After a few conversations about what a data engineer is these days, I’ve found that there isn’t a shared understanding of the role. I also noticed that the majority of the data engineers I spoke to were experienced software engineers.
Based on this, I decided to create a new blog post series that consists of interviews with our data engineers. I believe this will help to demystify data engineering and encourage more software engineers to become data engineers.
This week the interview is with Davd Pardoe.
What is data engineering for you and how does it overlap with software engineering?
I have worked in the domain of data science and artificial intelligence for over 25 years. Data has been the driving force for every piece of work I have ever done. Manipulating data is a necessity for any kind of data science work. Most of the work, however, is typically done in an “offline” sense – the work is done at a snapshot in time. This means that the data engineering work can be done as it is required, and there is no real concept of “productionising” the work. This is where my experience of data engineering and software engineering work diverge. Data engineering in the data science space is about exploring something, whereas software engineering is carried out in order to build a working piece of software. This means that some of the critical aspects of best practice software engineering, such as continuous integration and continuous delivery, are not considered when carrying out data engineering for data science.
How did you get involved in data engineering?
Even from the early days of my career I was aware of the importance of the data engineering work I did to be repeatable. Either for similar projects or to repeat work (i.e. “productionising” it). To this end, I always endeavoured to fully comment the code I wrote and structure it well. In addition, many data science projects I have done have created datasets that served many other purposes and, therefore, needed to be delivered in a robust, repeatable way. This has meant I have drifted towards embracing software engineering best practices.
What are the skills a data engineer must have that a software engineer usually doesn’t have?
It is absolutely key to have an in-depth understanding of data, and not just the code that manipulates it. I have retained a single text book from my university days: SSADM (Structured Systems Analysis and Design Method). This book details how you represent a business and its core business processes in data terms. It discusses data entities and how they are related to each other through primary key – foreign key relationships. Even in the emergence of newer ways of storing and accessing data this knowledge is the fundamental building block for how to manipulate data. Of course, at the heart of this is understanding SQL. I was using SQL from day one of my very first job, and that has been the foundation for so much of what I have ended up doing. If a data engineer is given some datasets with little information (especially not a data dictionary!), they should be able to analyse them in order to understand them and answer fundamental questions like: “What does each row actually represent?” and “How do I uniquely identify each row?” All too often I have seen software engineers join datasets and end up duplicating data and not knowing why.
What data trends are you keeping an eye on?
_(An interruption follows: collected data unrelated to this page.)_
| formula | space group | functional | remark | total magnetic moment per atom [μB/atom] |
|---|---|---|---|---|
| Bi4Cu4W7TeO32 | P1 | HSE06 hybrid DFT | - | 0.00 |
| monoclinic Hg3Mo2O9 | P21/m, no. 11 | HSE06 hybrid DFT | - | 0.00 |
| trigonal Mo2NaO8Rb3 | P-3m1, no. 164 | r2SCAN meta-GGA | - | 0.00 |
| Ag2HfTeO6 | R3 | r2SCAN meta-GGA | - | 0.00 |
| triclinic CuP2Se6V | P1, no. 1 | r²SCAN+rVV10 | the magnetic order is undecided | 0.20 |
| rhombohedral Fe6Ga6Mn | R-3m, no. 166 | r2SCAN meta-GGA | the magnetic order is undecided | 1.40 |
| orthorhombic Ag3Au2Sn | Fddd, no. 70 | r2SCAN meta-GGA | - | 0.00 |
| tetragonal Ag16Be7Si8Te32Zn | I-4, no. 82 | HSEsol | - | 0.00 |
| trigonal F48K8Li8Pb7Sn | P312, no. 149 | PBE0 | - | 0.00 |
| CaLa3Fe4O12 | Pm | r2SCAN meta-GGA | - | 0.00 |
| monoclinic La2LiMoO6 | P21/c, no. 14 | r²SCANh | the magnetic order is undecided | 0.10 |
| CaPd4P3 | P4/mmm | r2SCAN meta-GGA | - | 0.00 |
| orthorhombic SSb2Te2 | Pnma, no. 62 | r²SCAN+rVV10 | - | 0.00 |
| cubic HfO24Pb8Ti7 | Pm-3m, no. 221 | HSE06 hybrid DFT | - | 0.00 |
| rhombohedral Li2MnO6Te | R3, no. 146 | r²SCAN+U | - | 0.30 |
| orthorhombic Al3Si2Sr3 | Cmcm, no. 63 | r2SCAN meta-GGA | - | 0.00 |
| monoclinic BiCaIS2 | C2/m, no. 12 | HSE06 hybrid DFT | - | 0.00 |
| monoclinic O11Sr4V4 | Pm, no. 6 | HSE06 hybrid DFT | - | 0.00 |
| rhombohedral Mg2Ni3Si | R-3m, no. 166 | r2SCAN meta-GGA | - | 0.00 |
| triclinic Cu9NO11Si2 | P1, no. 1 | r2SCAN meta-GGA | - | 0.00 |
| hexagonal BaBe2O4Zn | P-62c, no. 190 | DFT (PBEsol) | - | 0.00 |
| monoclinic Ba15Cu8O24V | C2, no. 5 | r²SCAN+U | - | 0.02 |
| orthorhombic Ag2S4SiSr | I222, no. 23 | r2SCAN meta-GGA | - | 0.00 |
| tetragonal ordered Mg0.25Hg0.75S | I-42m, no. 121 | HSE06 hybrid DFT | - | 0.00 |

In my view, streaming ETL is perhaps the most significant development in data engineering right now. This is a necessity to ensure data is made available in the most usable structure and format, and as up-to-date as possible. Historically, much transformation of data was done on a batch basis and transformed data was therefore only available for a snapshot in time that is immediately out-of-date. This is perfect for analytical and reporting purposes, but not for responding to data operating in real time.
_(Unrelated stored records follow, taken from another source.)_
r2SCAN meta-GGA run on rhombohedral Sc4Pd2AuGa (space group R-3m, #166) finished: real part of the dielectric function at 633 nm = -1.6, dielectric loss factor ε″ at 633 nm wavelength = 8.1
r2SCAN meta-GGA run on CaYPdAg (space group F-43m) finished: real part of the dielectric function at 633 nm = -7.2, dielectric loss factor ε″ at 633 nm wavelength = 8.8
r2SCAN meta-GGA run on orthorhombic Er4Ni13C4 (space group Cmmm, #65) finished: real part of the dielectric function at 633 nm = -0.86, dielectric loss factor ε″ at 633 nm wavelength = 20
r2SCAN meta-GGA run on tetragonal BaMgInSn2 (space group I-4m2, #119) finished: real part of the dielectric function at 633 nm = 6.3, dielectric loss factor ε″ at 633 nm wavelength = 25
r2SCAN meta-GGA run on PaC (space group Fm-3m) finished: real part of the dielectric function at 633 nm = 3.5, dielectric loss factor ε″ at 633 nm wavelength = 9.6
r2SCAN meta-GGA run on orthorhombic Mg2AgIn3 (space group Pmm2, #25) finished: real part of the dielectric function at 633 nm = -25, dielectric loss factor ε″ at 633 nm wavelength = 15
r2SCAN meta-GGA run on tetragonal Y4ZrP5 (space group I4/mmm, #139) finished: real part of the dielectric function at 633 nm = 8.1, dielectric loss factor ε″ at 633 nm wavelength = 11
r2SCAN meta-GGA run on monoclinic La2Pt6Sb (space group C2/m, #12) finished: real part of the dielectric function at 633 nm = -1.4, dielectric loss factor ε″ at 633 nm wavelength = 20
r2SCAN meta-GGA run on tetragonal Cu2AgAu9 (space group P4/mmm, #123) finished: real part of the dielectric function at 633 nm = -9.8, dielectric loss factor ε″ at 633 nm wavelength = 4.0
r2SCAN meta-GGA run on tetragonal ZrPd7Ga2 (space group I4/mmm, #139) finished: real part of the dielectric function at 633 nm = 4.8, dielectric loss factor ε″ at 633 nm wavelength = 34
r2SCAN meta-GGA run on tetragonal Cu2Zn (space group I41/amd, #141) finished: real part of the dielectric function at 633 nm = -16, dielectric loss factor ε″ at 633 nm wavelength = 2.9
r2SCAN meta-GGA run on tetragonal Ge (space group I4/mmm, #139) finished: real part of the dielectric function at 633 nm = 21, dielectric loss factor ε″ at 633 nm wavelength = 4.8
r2SCAN meta-GGA run on Nb2Se2S (space group P21/m) finished: real part of the dielectric function at 633 nm = 10, dielectric loss factor ε″ at 633 nm wavelength = 9.4
r2SCAN meta-GGA run on tetragonal ScZr2Ru (space group P4mm, #99) finished: real part of the dielectric function at 633 nm = -1.8, dielectric loss factor ε″ at 633 nm wavelength = 18
r2SCAN meta-GGA run on orthorhombic Fe5Si (space group Cmmm, #65) finished: real part of the dielectric function at 633 nm = -3.7, dielectric loss factor ε″ at 633 nm wavelength = 20
r2SCAN meta-GGA run on Ca3La2Ru2 (space group C2/m) finished: real part of the dielectric function at 633 nm = -2.2, dielectric loss factor ε″ at 633 nm wavelength = 17
r2SCAN meta-GGA run on orthorhombic AuSn2 (space group Pnnm, #58) finished: real part of the dielectric function at 633 nm = -13, dielectric loss factor ε″ at 633 nm wavelength = 39
r2SCAN meta-GGA run on MgZnGa2 (space group Cmcm) finished: real part of the dielectric function at 633 nm = -18, dielectric loss factor ε″ at 633 nm wavelength = 42
r2SCAN meta-GGA run on Mg12RhCu6 (space group Im-3) finished: real part of the dielectric function at 633 nm = -22, dielectric loss factor ε″ at 633 nm wavelength = 16
r2SCAN+rVV10 run on orthorhombic La4SnTe2S (space group Imma, #74) finished: real part of the dielectric function at 633 nm = 4.2, dielectric loss factor ε″ at 633 nm wavelength = 7.8
r2SCAN meta-GGA run on trigonal Sc2MgZn3 (space group P-3m1, #164) finished: real part of the dielectric function at 633 nm = 0.46, dielectric loss factor ε″ at 633 nm wavelength = 14
r2SCAN meta-GGA run on Ir2Ga9 (space group Pc) finished: real part of the dielectric function at 633 nm = 10, dielectric loss factor ε″ at 633 nm wavelength = 29
r2SCAN meta-GGA run on tetragonal Pd5SiBi (space group P4/mmm, #123) finished: real part of the dielectric function at 633 nm = -6.4, dielectric loss factor ε″ at 633 nm wavelength = 22
r2SCAN meta-GGA run on hexagonal V4AlGeC2 (space group P-6m2, #187) finished: real part of the dielectric function at 633 nm = 3.7, dielectric loss factor ε″ at 633 nm wavelength = 17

Do you have any recommendations for software engineers who want to be data engineers?
It is essential to understand how data represents business processes. Consider the business process and think about the data that is created (or changed) at each step of the process. This translates to getting a thorough understanding of relational data concepts and SQL (not that you will necessarily be coding in it). This includes such things as knowing how to handle many-to-many relationships between entities, and knowing what inner and outer joins are. It is also important to understand how to transform data from one entity level to another. This is more than just aggregating, but also things like flagging if a ‘parent’ record has at least one ‘child’ record of a particular type. It will also help if you learn the specifics of how to apply software engineering best practices in the context of data engineering. Develop the skills to be able to test data engineering code. This is primarily done by querying or visualising the data before and after.